- [WHAT THE TASK ASKS]
Could you output every record below exactly as it appears?

INFORMATION PROVIDED below:

Task: estimate the GFN1-xTB (tight binding) result for ordered Ta0.25Nb0.75Se2 in P2/m (biaxially strained by +1% in the (100) plane).
Answer: cell volume per atom 19 Å^3/atom

Q: What does GGA-PBEsol give for Nb2WMo2 in R-3m (-3% biaxial strain in the (0001) plane)?
A: The cell volume per atom is 16 Å^3/atom.

Task: estimate the GGA-PBEsol result for TiAl5 in P-3m1.
Answer: cell volume per atom 16 Å^3/atom

Q: What does PET-OMAD-S (machine-learned potential) give for Ba2CuTe3 in P-6 (under 6 GPa)?
A: The cell volume per atom is 35 Å^3/atom.

Task: estimate the GGA-PBEsol result for HfSn3Se8 in Pm-3m (under 2 GPa).
Answer: cell volume per atom 24 Å^3/atom

Task: estimate the GGA-PBEsol result for ordered Mg0.25Hg0.75O in Pm.
Answer: cell volume per atom 16 Å^3/atom

Q: What does GGA-PBEsol give for Mo3CrN4 in C2/m (at 10 GPa)?
A: The cell volume per atom is 9 Å^3/atom.

Q: What does rev-vdW-DF2 give for pyrite-type platinum diarsenide?
A: The cell volume per atom is 19 Å^3/atom.
When it is measured, the volume is 17.70 Å³/atom (diffraction).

Calculated properties

r²SCAN+rVV10 gives Mg3H4O (Cmcm) a density of 1.76 g/cm³, an energy above competing phases of 57 meV/atom and a cohesive energy of 3.11 eV/atom.

r2SCAN gives ordered Mg0.5Hg0.5O (R-3m) a share of the positive part of the expansion at 300 K that modes with a negative Grüneisen parameter cancel, by r2SCAN of 0.00 % and a mean linear thermal expansion at 300 K in the full quasi-harmonic approximation by r2SCAN of 11.4 10⁻⁶/K.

Simulation summary

intermetallic PtCu3Al4 (No. 229) was studied in r2SCAN meta-GGA, where its 589 nm reflectivity equals 65.22 %, its refractive index at a wavelength of 589 nm equals 3.341, its optical extinction coefficient at a wavelength of 589 nm equals 4.424 and its optical extinction coefficient at a wavelength of 193 nm equals 1.937.
Si substituting for Al (10-fold site) in ScV4Al8 (I4/mmm) (1 in 16) was studied in DFT (PBEsol) (remark: doubtful: it relaxed to a cell whose proportions differ from the given one's by over 8%), where its density of electronic states g(E) within roughly 0.4 eV on either side of the Fermi level equals 0.680 states/eV per atom.
Within HSEsol, the (11-20) surface of SrTiSb2 (strontium titanium antimonide) (No. 166) (8.2 Å thick film) is found to have a computed minimum direct energy gap of 0.487 eV.
Within r2SCAN meta-GGA, Fe substituting for Ti in Ti3Sn (Pm-3m) (1 in 24) is found to have an energy of substitution of -0.10 eV.
Within HISS+SOC, the (010) surface of PdAu4Al (Amm2) (6.0 Å film) (remark: doubtful) is found to have a work function Φ of 4.78 eV.
Ga substituting for Sb in SrZn3Sb3 (R-3) (1 in 12) was studied in HSE06 hybrid DFT, where its density of electronic states g(E) within roughly 0.4 eV on either side of the Fermi level equals 0.224 states/eV per atom.
Within DFT (PBEsol), rhenium at the aluminum position in AgAlO2 (silver aluminum oxide) (No. 194) (substitution level 1/8) is found to have an energy of substitution of 6.77 eV.
Nb6WAl (Pm-3) was studied in r2SCAN meta-GGA, where its density of electronic states g(E) within roughly 0.4 eV on either side of the Fermi level equals 0.794 states/eV per atom.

Ge1 Se1 Sn3 Te3 [R3m, No. 160]; DFT-PBEsol; ρ: 6.384 g cm⁻³; mean nearest-neighbour distance: 2.887 angstrom; unit-cell parameter a: 8.660 angstrom; lattice constant c: 10.70 angstrom; avg. distance from Te to its 6 NNs: 3.077 angstrom; avg. distance from Se to its 6 NNs: 3.072 angstrom
As2 In4 P1 Sb1 [P-42m, No. 111]; DFT-r2SCAN; ρ: 5.381 g cm⁻³; mean nearest-neighbour distance: 2.637 angstrom; unit-cell parameter a: 6.176 angstrom; lattice constant c: 6.162 angstrom; avg. distance from P to its 4 NNs: 2.600 angstrom; avg. distance from As to its 4 NNs: 2.661 angstrom
Co4 Ge3 Hf1 Si1 Zr1 [Amm2, No. 38]; DFT-PBEsol; ρ: 8.967 g cm⁻³; mean nearest-neighbour distance: 2.372 angstrom; unit-cell parameter a: 5.317 angstrom; b: 5.312 angstrom; lattice constant c: 9.853 angstrom; avg. distance from Si to its 5 NNs: 2.245 angstrom
Zn12SeSTe10 [P1]; DFT-r2SCAN; ρ: 5.528 g cm⁻³; mean nearest-neighbour distance: 2.544 angstrom; unit-cell parameter a: 7.363 angstrom; b: 9.512 angstrom; lattice constant c: 10.42 angstrom; avg. distance from Se to its 4 NNs: 2.488 angstrom
K4Se5S [Cm]; DFT-PBEsol; ρ: 3.337 g cm⁻³; mean nearest-neighbour distance: 2.690 angstrom; unit-cell parameter a: 10.51 angstrom; b: 7.428 angstrom; lattice constant c: 7.433 angstrom; β (conventional cell): 90.66 deg
Cl12 Cs4 Pb3 Sn1 [Im-3m, No. 229]; DFT-PBEsol; ρ: 4.032 g cm⁻³; mean nearest-neighbour distance: 3.016 angstrom; unit-cell parameter a: 11.18 angstrom; avg. distance from Pb to its 6 NNs: 2.806 angstrom; avg. distance from Sn to its 6 NNs: 2.764 angstrom
Ge3 Pd5 Pt1 [Amm2, No. 38]; DFT-r2SCAN; ρ: 11.48 g cm⁻³; mean nearest-neighbour distance: 2.519 angstrom; unit-cell parameter a: 3.583 angstrom; b: 11.49 angstrom; lattice constant c: 6.640 angstrom; avg. distance from Pt to its 10 NNs: 2.762 angstrom
β-YDS; DFT-PBE; ρ: 3.920 g cm⁻³; mean nearest-neighbour distance: 1.756 angstrom; unit-cell parameter a: 6.914 angstrom; b: 9.063 angstrom; lattice constant c: 4.782 angstrom; β (conventional cell): 102.0 deg [expt.: density = 4.02 g/cm³ (β, theoretical (X-ray) density), a = 6.875, b = 8.97, c = 4.721 Å (powder diffraction, on the paper's own axes)]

End of INFORMATION PROVIDED.

- [REPLY TO THE EXERCISE]
Task: estimate the GFN1-xTB (tight binding) result for ordered Ta0.25Nb0.75Se2 in P2/m (biaxially strained by +1% in the (100) plane).
Answer: cell volume per atom 19 Å^3/atom

Q: What does GGA-PBEsol give for Nb2WMo2 in R-3m (-3% biaxial strain in the (0001) plane)?
A: The cell volume per atom is 16 Å^3/atom.

Task: estimate the GGA-PBEsol result for TiAl5 in P-3m1.
Answer: cell volume per atom 16 Å^3/atom

Q: What does PET-OMAD-S (machine-learned potential) give for Ba2CuTe3 in P-6 (under 6 GPa)?
A: The cell volume per atom is 35 Å^3/atom.

Task: estimate the GGA-PBEsol result for HfSn3Se8 in Pm-3m (under 2 GPa).
Answer: cell volume per atom 24 Å^3/atom

Task: estimate the GGA-PBEsol result for ordered Mg0.25Hg0.75O in Pm.
Answer: cell volume per atom 16 Å^3/atom

Q: What does GGA-PBEsol give for Mo3CrN4 in C2/m (at 10 GPa)?
A: The cell volume per atom is 9 Å^3/atom.

Q: What does rev-vdW-DF2 give for pyrite-type platinum diarsenide?
A: The cell volume per atom is 19 Å^3/atom.
When it is measured, the volume is 17.70 Å³/atom (diffraction).

Calculated properties

r²SCAN+rVV10 gives Mg3H4O (Cmcm) a density of 1.76 g/cm³, an energy above competing phases of 57 meV/atom and a cohesive energy of 3.11 eV/atom.

r2SCAN gives ordered Mg0.5Hg0.5O (R-3m) a share of the positive part of the expansion at 300 K that modes with a negative Grüneisen parameter cancel, by r2SCAN of 0.00 % and a mean linear thermal expansion at 300 K in the full quasi-harmonic approximation by r2SCAN of 11.4 10⁻⁶/K.

Simulation summary

intermetallic PtCu3Al4 (No. 229) was studied in r2SCAN meta-GGA, where its 589 nm reflectivity equals 65.22 %, its refractive index at a wavelength of 589 nm equals 3.341, its optical extinction coefficient at a wavelength of 589 nm equals 4.424 and its optical extinction coefficient at a wavelength of 193 nm equals 1.937.
Si substituting for Al (10-fold site) in ScV4Al8 (I4/mmm) (1 in 16) was studied in DFT (PBEsol) (remark: doubtful: it relaxed to a cell whose proportions differ from the given one's by over 8%), where its density of electronic states g(E) within roughly 0.4 eV on either side of the Fermi level equals 0.680 states/eV per atom.
Within HSEsol, the (11-20) surface of SrTiSb2 (strontium titanium antimonide) (No. 166) (8.2 Å thick film) is found to have a computed minimum direct energy gap of 0.487 eV.
Within r2SCAN meta-GGA, Fe substituting for Ti in Ti3Sn (Pm-3m) (1 in 24) is found to have an energy of substitution of -0.10 eV.
Within HISS+SOC, the (010) surface of PdAu4Al (Amm2) (6.0 Å film) (remark: doubtful) is found to have a work function Φ of 4.78 eV.
Ga substituting for Sb in SrZn3Sb3 (R-3) (1 in 12) was studied in HSE06 hybrid DFT, where its density of electronic states g(E) within roughly 0.4 eV on either side of the Fermi level equals 0.224 states/eV per atom.
Within DFT (PBEsol), rhenium at the aluminum position in AgAlO2 (silver aluminum oxide) (No. 194) (substitution level 1/8) is found to have an energy of substitution of 6.77 eV.
Nb6WAl (Pm-3) was studied in r2SCAN meta-GGA, where its density of electronic states g(E) within roughly 0.4 eV on either side of the Fermi level equals 0.794 states/eV per atom.

Ge1 Se1 Sn3 Te3 [R3m, No. 160]; DFT-PBEsol; ρ: 6.384 g cm⁻³; mean nearest-neighbour distance: 2.887 angstrom; unit-cell parameter a: 8.660 angstrom; lattice constant c: 10.70 angstrom; avg. distance from Te to its 6 NNs: 3.077 angstrom; avg. distance from Se to its 6 NNs: 3.072 angstrom
As2 In4 P1 Sb1 [P-42m, No. 111]; DFT-r2SCAN; ρ: 5.381 g cm⁻³; mean nearest-neighbour distance: 2.637 angstrom; unit-cell parameter a: 6.176 angstrom; lattice constant c: 6.162 angstrom; avg. distance from P to its 4 NNs: 2.600 angstrom; avg. distance from As to its 4 NNs: 2.661 angstrom
Co4 Ge3 Hf1 Si1 Zr1 [Amm2, No. 38]; DFT-PBEsol; ρ: 8.967 g cm⁻³; mean nearest-neighbour distance: 2.372 angstrom; unit-cell parameter a: 5.317 angstrom; b: 5.312 angstrom; lattice constant c: 9.853 angstrom; avg. distance from Si to its 5 NNs: 2.245 angstrom
Zn12SeSTe10 [P1]; DFT-r2SCAN; ρ: 5.528 g cm⁻³; mean nearest-neighbour distance: 2.544 angstrom; unit-cell parameter a: 7.363 angstrom; b: 9.512 angstrom; lattice constant c: 10.42 angstrom; avg. distance from Se to its 4 NNs: 2.488 angstrom
K4Se5S [Cm]; DFT-PBEsol; ρ: 3.337 g cm⁻³; mean nearest-neighbour distance: 2.690 angstrom; unit-cell parameter a: 10.51 angstrom; b: 7.428 angstrom; lattice constant c: 7.433 angstrom; β (conventional cell): 90.66 deg
Cl12 Cs4 Pb3 Sn1 [Im-3m, No. 229]; DFT-PBEsol; ρ: 4.032 g cm⁻³; mean nearest-neighbour distance: 3.016 angstrom; unit-cell parameter a: 11.18 angstrom; avg. distance from Pb to its 6 NNs: 2.806 angstrom; avg. distance from Sn to its 6 NNs: 2.764 angstrom
Ge3 Pd5 Pt1 [Amm2, No. 38]; DFT-r2SCAN; ρ: 11.48 g cm⁻³; mean nearest-neighbour distance: 2.519 angstrom; unit-cell parameter a: 3.583 angstrom; b: 11.49 angstrom; lattice constant c: 6.640 angstrom; avg. distance from Pt to its 10 NNs: 2.762 angstrom
β-YDS; DFT-PBE; ρ: 3.920 g cm⁻³; mean nearest-neighbour distance: 1.756 angstrom; unit-cell parameter a: 6.914 angstrom; b: 9.063 angstrom; lattice constant c: 4.782 angstrom; β (conventional cell): 102.0 deg [expt.: density = 4.02 g/cm³ (β, theoretical (X-ray) density), a = 6.875, b = 8.97, c = 4.721 Å (powder diffraction, on the paper's own axes)]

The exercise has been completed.